> **Task**:
From the listing below, set down exactly the lines between the one holding "0 K 23.30 eV" and the one holding "0 K 10.39 eV", inclusive. No other line is wanted.

> **Material for this task**:

Within PW91, Cd₃ZnSe₄ (Cm, no. 8) is found to have a hole effective mass (harmonic mean over directions) of 0.190 m_e. Within PBE, HfSiC2 (P3m1) is found to have a hole effective mass (harmonic mean over directions) of 0.839 m_e. Within PBE, Ge₃Sn (P4̄m2, no. 115) (-1.2% uniaxial strain along [110]) is found to have an electronic density of states near the Fermi level (within about 0.2 eV) of 0.063 states/eV per atom, an E_strain of 0.843 meV atom⁻¹ and a uniaxial stress (tension positive) of -0.778 GPa. Ta₂V₂CN₃ (C2/m, no. 12) (on the lattice of Ta2Nb2CN3) was studied in PBEsol, where its average distance from each atom to its closest neighbor equals 2.159 Å and its average of the 6 shortest interatomic distances from the V site equals 2.187 Å. HfTiSn2O8 (P3m1) (+0.5% uniaxial strain along [0001]) was studied in PBE, where its E_strain equals 0.105 meV atom⁻¹ and its uniaxial stress (tension positive) equals 0.274 GPa. Within PBE, CoNiAl2 (Cmmm) (+0.5% biaxial strain in the (001) plane) is found to have an electronic density of states near the Fermi level (within about 0.2 eV) of 0.643 states/eV per atom, an E_strain of 0.296 meV atom⁻¹ and an average in-plane normal stress (+ tensile, − compressive) of 1.041 GPa. Within r²SCAN, PtGeSeTe (P4/mmm, no. 123) (remark: doubtful) is found to have an electronic density of states near the Fermi level (within about 0.2 eV) of 0.356 states/eV per atom. Within PBEsol, high cristobalite (SiO₂) (at 4.5 GPa) (remark: doubtful) is found to have a hole effective mass (harmonic mean over directions) of 1.524 m_e. Within PBEsol, cubic perovskite PbHfO₃ (at 3 GPa) is found to have a computed minimum vertical band gap of 2.396 eV. Measurements on PbHfO3 (perovskite, Pbam) at ambient pressure find a band gap of 3.4 eV (optical measurement). Hf₂IrAgSn₂ (R3m, no. 160) (+1.6% uniaxial strain along [1-100]) was studied in HSE06@PBE, where its computed energy gap equals 0.9 eV. PbTiO₃ (Amm2, no. 38) (+1.5% biaxial strain in the (001) plane) was studied in PBE, where its lowest optical phonon frequency at Γ (imaginary shown as negative) equals 31.62 cm^-1. Within PBEsol, HfZrO₄ (Pc, no. 7) (+2.25% uniaxial strain along [001]) is found to have a lattice parameter a of 5.103 Å, a b lattice parameter of 5.139 Å, a c-axis lattice parameter of 5.389 Å, a theoretical density of 7.963 g/cm^3, an average distance from each atom to its closest neighbor of 2.070 Å and a minimum first-shell coordination distance d_min of Hf of 2.031 Å. GeSi₁₁ (Cm, no. 8) was studied in GLLB-SC, where its computed minimum vertical band gap equals 1.049 eV. In2AlAs3 (P3m1) (-1.2% uniaxial strain along [11-20]) was studied in B3LYP, where its computed minimum vertical band gap equals 1.258 eV. Within PBE, thortveitite-type Sc₂Si₂O₇ (+3% biaxial strain in the (001) plane) is found to have a mean atomic volume of 12 Å3/atom. As measured, unstrained Sc2Si2O7 (C2/m) has a volume of 11.47 Å³/atom (diffraction). Within PBE, GeSb₂SeTe₃ (Imm2, no. 44) (remark: without LO-TO splitting) is found to have an ω_max(Γ) of 201 cm^-1. InCrBr3 (P21/c) was studied in PET-OMat-S (machine-learned potential), where its mean atomic volume equals 32 Å3/atom. Within r2SCAN+D3(BJ)-ATM, α-V₂O₅ (Pmmn, no. 59) is found to have a static dielectric constant of 17. Experiment gives it a static permittivity of 14. Within PW91, Sc₆GaAlC₂ (P4/mmm, no. 123) (remark: doubtful) is found to have an electronic density of states near the Fermi level (within about 0.2 eV) of 0.182 states/eV per atom. SnSi₃ (P3m1, no. 156) (on the lattice of GeSi3) was studied in GFN1-xTB (tight binding), where its elastic modulus C11 equals 145.9 GPa, its elastic modulus C12 equals 86.83 GPa, its elastic modulus C13 equals 75.04 GPa, its elastic modulus C33 equals 184.9 GPa and its elastic modulus C44 equals -9.08 GPa. GdPd₃B (Pm3̄m, no. 221) was studied in revPBE, where its electronic density of states near the Fermi level (within about 0.2 eV) equals 0.692 states/eV per atom, its near-EF spin polarization equals -2.62 % and its max. atomic spin moment ms equals 7.057 Bohr magnetons. Within PBEsol, L10 TiGa (P4/mmm) (+2.4% biaxial strain in the (001) plane) is found to have a lattice strain perpendicular to the (001) planes of -2.325 %. Within PET-OMAD-S (machine-learned potential), a two-dimensional crystal of Pb₂SSe is found to have a lowest optical phonon frequency at Γ (imaginary shown as negative) of 18.83 cm^-1. AgGa₄ (Ccce, no. 68) was studied in r²SCAN, where its electronic density of states near the Fermi level (within about 0.4 eV) equals 0.328 states/eV per atom. Within r2SCAN+rVV10, TiMo3Se4Te4 (P3m1) is found to have an electronic density of states near the Fermi level (within about 0.4 eV) of 0.292 states/eV per atom. Within GLLB-SC, WMoSe₂Te₂ (P3m1, no. 156) is found to have a hole effective mass (harmonic mean over directions) of 1.054 m_e. Within r²SCAN, PbSrTi₂O₆ (Amm2, no. 38) is found to have a lowest optical phonon frequency at Γ (imaginary shown as negative) of 27.90 cm^-1. Within PBE, a two-dimensional crystal of MoO₃ is found to have a CBM depth below vacuum of 6.8 eV. Within PET-OMAD-S+D3(BJ) (machine-learned potential), ScSbSe₃ (R3m, no. 160) is found to have a B0 of 43 GPa. Within PBE, hcp Ru (P63/mmc) (-3% biaxial strain in the (10-10) plane) is found to have a c-axis lattice parameter of 4.166 Å, a theoretical density of 12.70 g/cm^3, an average distance from each atom to its closest neighbor of 2.601 Å, a minimum first-shell coordination distance d_min of Ru of 2.601 Å, a longest center-to-vertex distance in the Ru coordination polyhedron of 2.743 Å and a lattice strain perpendicular to the (101̄0) planes of 2.120 %. In the lab, unstrained Ru (hcp, P63/mmc) shows a = 2.699, c = 4.273 Å and a density of 12.3 g/cm³ (293 K). Within PBEsol, CdHg₅Te₆ (P1, no. 1) is found to have an electron effective mass of 0.41 m_e. CsKAgSbCl₆ (P4/nmm, no. 129) was studied in PBEsol, where its formation energy per atom equals -1.3 eV atom⁻¹.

Computed values

* gas-phase dissociative ionization e⁻ + SiMe3(NHMe) → SiMe3 + NHMe⁺ (rearranged) + 2 e⁻: CCSD(T)//ωB97X-D3(BJ) (remark: not checked against measurements) minimum energy thermochemically required for the reaction at 0 K 10.33 eV
* electron-impact cracking of PH(OH) gas to PH⁺ + OH + 2e⁻: B2GP-PLYP-D3(BJ)//ωB97X-D3(BJ) (remark: not checked against measurements) minimum energy thermochemically required for the reaction at 0 K 13.80 eV
* gas-phase dissociative ionization e⁻ + Sc(OMe)2 → Sc(OMe)⁺ + OCH3 + 2 e⁻: ωB97M-V//ωB97X-D3(BJ) (remark: not checked against measurements; unsure, as CCSD(T) disagrees) minimum energy thermochemically required for the reaction at 0 K 10.60 eV
* the gas-phase dissociative ionization e⁻ + GeMe2Br2 → GeMe2Br⁺ + Br + 2 e⁻: ωB97M-V//ωB97X-D3(BJ) (remark: not checked against measurements) minimum energy thermochemically required for the reaction at 0 K 10.40 eV
* dissociative (e,2e) reaction of gas-phase SiFI₃ leading to neutral SiI₃ and the F⁺ ion: PBE0-D3(BJ)//ωB97X-D3(BJ) (remark: not checked against measurements) minimum energy thermochemically required for the reaction at 0 K 23.30 eV
* gas-phase dissociative electron attachment e⁻ + Rh(acac)(chd) → Rh(acac)⁻ + chd, acac: acetylacetonato, chd: 1,3-cyclohexadiene: ωB97M-V//ωB97X-D3(BJ) (remark: not checked against measurements; a ground state's spin is unsure; spin-contaminated) minimum energy thermochemically required for the reaction at 0 K 2.41 eV
* Al(CF₃)⁺ + H + 2e⁻ channel in electron ionization of gaseous AlH(CF₃): B2GP-PLYP-D3(BJ)//ωB97X-D3(BJ) (remark: not checked against measurements) minimum energy thermochemically required for the reaction at 0 K 10.47 eV
* SF₂Cl⁺ + F + 2e⁻ channel in electron ionization of gaseous SF₃Cl: B2GP-PLYP-D3(BJ)//ωB97X-D3(BJ) (remark: not checked against measurements) minimum energy thermochemically required for the reaction at 0 K 11.78 eV
* the gas-phase dissociative ionization e⁻ + FeCpCl(CO)2 → FeCp(CO)2⁺ + Cl + 2 e⁻: r2SCAN-D4//ωB97X-D3(BJ) (remark: not checked against measurements) minimum energy thermochemically required for the reaction at 0 K 10.39 eV
* gas-phase dissociative electron attachment e⁻ + SnCl3(StBu) → SnCl3 + StBu⁻: PBE0-D3(BJ)//ωB97X-D3(BJ) (remark: not checked against measurements) minimum energy thermochemically required for the reaction at 0 K 0.86 eV
* the gas-phase ion-pair formation e⁻ + GeMe3I → GeMe2I⁺ + CH3⁻ + e⁻: PBE0-D3(BJ)//ωB97X-D3(BJ) (remark: not checked against measurements) minimum energy thermochemically required for the reaction at 0 K 10.08 eV
* gas-phase ion-pair formation e⁻ + AlH3(thf) → AlH2(thf)⁺ + H⁻ + e⁻, thf: tetrahydrofuran: ωB97M-V//ωB97X-D3(BJ) (remark: not checked against measurements) minimum energy thermochemically required for the reaction at 0 K 7.90 eV
* EI fragmentation TaF₂(OH) + e⁻ → [OH]⁺ + TaF₂ + 2e⁻ (gas phase): r2SCAN-D4//ωB97X-D3(BJ) (remark: not checked against measurements; a ground state's spin is unsure) minimum energy thermochemically required for the reaction at 0 K 18.36 eV
* electron-attachment-induced cleavage of vapor-phase HOCl into neutral ClO and the atomic hydrogen anion: PBE0-D3(BJ)//ωB97X-D3(BJ) (remark: not checked against measurements) minimum energy thermochemically required for the reaction at 0 K 3.22 eV
* dissociative (e,2e) reaction of gas-phase VO(NH₂)₂ leading to neutral V(NH₂)₂ and the O⁺ ion: CCSD(T)//ωB97X-D3(BJ) (remark: not checked against measurements; a large triples correction) minimum energy thermochemically required for the reaction at 0 K 20.49 eV
* reaction IrF(CO)(g) + e⁻ → Ir(CO)⁺(g) + F⁻(g) + e⁻: ωB97M-V//ωB97X-D3(BJ) (remark: not checked against measurements) minimum energy thermochemically required for the reaction at 0 K 9.32 eV
* the gas-phase dissociative electron attachment e⁻ + GaCl(NMe2)2 → GaCl(NMe2)⁻ + NMe2: r2SCAN-D4//ωB97X-D3(BJ) (remark: not checked against measurements) minimum energy thermochemically required for the reaction at 0 K 0.55 eV
* gas-phase ion-pair formation e⁻ + Mg(iPr)Cl → Mg(iPr)⁺ + Cl⁻ + e⁻: PBE0-D3(BJ)//ωB97X-D3(BJ) (remark: not checked against measurements) minimum energy thermochemically required for the reaction at 0 K 7.53 eV
* gas-phase dissociative electron attachment e⁻ + SiCpCl3 → SiCl3 + Cp⁻: r2SCAN-D4//ωB97X-D3(BJ) (remark: not checked against measurements) minimum energy thermochemically required for the reaction at 0 K 1.20 eV
* gas-phase dissociative ionization e⁻ + YCl3(NCMe) → YCl2(NCMe) + Cl⁺ + 2 e⁻, NCMe: acetonitrile: ωB97M-V//ωB97X-D3(BJ) (remark: not checked against measurements) minimum energy thermochemically required for the reaction at 0 K 18.21 eV
* gas-phase dissociative electron attachment e⁻ + 1,2,4,5-C6H2F4 → C6H2F3⁻ (SMILES Fc1[c]cc(F)c(F)c1) + F, parent molecule: 1,2,4,5-tetrafluorobenzene: ωB97M-V//ωB97X-D3(BJ) (remark: not checked against measurements) minimum energy thermochemically required for the reaction at 0 K 3.16 eV
* ionizing electron collision that splits a free MnS molecule to give S + Mn⁺ + 2e: PBE0-D3(BJ)//ωB97X-D3(BJ) (remark: not checked against measurements) minimum energy thermochemically required for the reaction at 0 K 10.35 eV
* gas-phase dissociative ionization e⁻ + Mo(C4H6)(CO)3 → Mo(CO)3 + 1,3-C4H6⁺ + 2 e⁻, ligand: butadiene: r2SCAN-D4//ωB97X-D3(BJ) (remark: not checked against measurements) minimum energy thermochemically required for the reaction at 0 K 10.95 eV
* reaction W(CO)₂(PH₃)(g) + e⁻ → W(CO)(PH₃)⁻(g) + CO(g): PBE0-D3(BJ)//ωB97X-D3(BJ) (remark: not checked against measurements) minimum energy thermochemically required for the reaction at 0 K 1.76 eV
* the gas-phase dissociative ionization e⁻ + SeOBr → SeO⁺ + Br + 2 e⁻: CCSD(T)//ωB97X-D3(BJ) (remark: not checked against measurements) minimum energy thermochemically required for the reaction at 0 K 11.60 eV
* gas-phase dissociative electron attachment e⁻ + Ir(acac)(C4H6) → Ir(C4H6)⁻ + acac, acac: acetylacetonato, ligand: butadiene: PBE0-D3(BJ)//ωB97X-D3(BJ) (remark: not checked against measurements) minimum energy thermochemically required for the reaction at 0 K 4.06 eV
* the gas-phase dissociative ionization e⁻ + SnCl2(PMe3) → SnCl(PMe3) + Cl⁺ + 2 e⁻: r2SCAN-D4//ωB97X-D3(BJ) (remark: not checked against measurements) minimum energy thermochemically required for the reaction at 0 K 17.03 eV
* gas-phase dissociative ionization e⁻ + SiH2(OMe)2 → SiH(OMe)2⁺ + H + 2 e⁻: PBE0-D3(BJ)//ωB97X-D3(BJ) (remark: not checked against measurements) minimum energy thermochemically required for the reaction at 0 K 10.26 eV
* formation of the Lu(OH)⁺/OH⁻ ion pair in electron collisions with free Lu(OH)₂ molecules: ωB97M-V//ωB97X-D3(BJ) (remark: not checked against measurements) minimum energy thermochemically required for the reaction at 0 K 9.42 eV
* SO(g) + e⁻ → S(g) + O⁻(g): r2SCAN-D4//ωB97X-D3(BJ) (remark: not checked against measurements) minimum energy thermochemically required for the reaction at 0 K 4.16 eV
* gas-phase ion-pair formation e⁻ + BMe(NMe2)2 → BMe(NMe2)⁺ + NMe2⁻ + e⁻: ωB97M-V//ωB97X-D3(BJ) (remark: not checked against measurements) minimum energy thermochemically required for the reaction at 0 K 9.77 eV
* gas-phase ion-pair formation e⁻ + Ge(NMe2)4 → Ge(NMe2)3⁺ + NMe2⁻ + e⁻: r2SCAN-D4//ωB97X-D3(BJ) (remark: not checked against measurements) minimum energy thermochemically required for the reaction at 0 K 8.03 eV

> **Task response**:
* dissociative (e,2e) reaction of gas-phase SiFI₃ leading to neutral SiI₃ and the F⁺ ion: PBE0-D3(BJ)//ωB97X-D3(BJ) (remark: not checked against measurements) minimum energy thermochemically required for the reaction at 0 K 23.30 eV
* gas-phase dissociative electron attachment e⁻ + Rh(acac)(chd) → Rh(acac)⁻ + chd, acac: acetylacetonato, chd: 1,3-cyclohexadiene: ωB97M-V//ωB97X-D3(BJ) (remark: not checked against measurements; a ground state's spin is unsure; spin-contaminated) minimum energy thermochemically required for the reaction at 0 K 2.41 eV
* Al(CF₃)⁺ + H + 2e⁻ channel in electron ionization of gaseous AlH(CF₃): B2GP-PLYP-D3(BJ)//ωB97X-D3(BJ) (remark: not checked against measurements) minimum energy thermochemically required for the reaction at 0 K 10.47 eV
* SF₂Cl⁺ + F + 2e⁻ channel in electron ionization of gaseous SF₃Cl: B2GP-PLYP-D3(BJ)//ωB97X-D3(BJ) (remark: not checked against measurements) minimum energy thermochemically required for the reaction at 0 K 11.78 eV
* the gas-phase dissociative ionization e⁻ + FeCpCl(CO)2 → FeCp(CO)2⁺ + Cl + 2 e⁻: r2SCAN-D4//ωB97X-D3(BJ) (remark: not checked against measurements) minimum energy thermochemically required for the reaction at 0 K 10.39 eV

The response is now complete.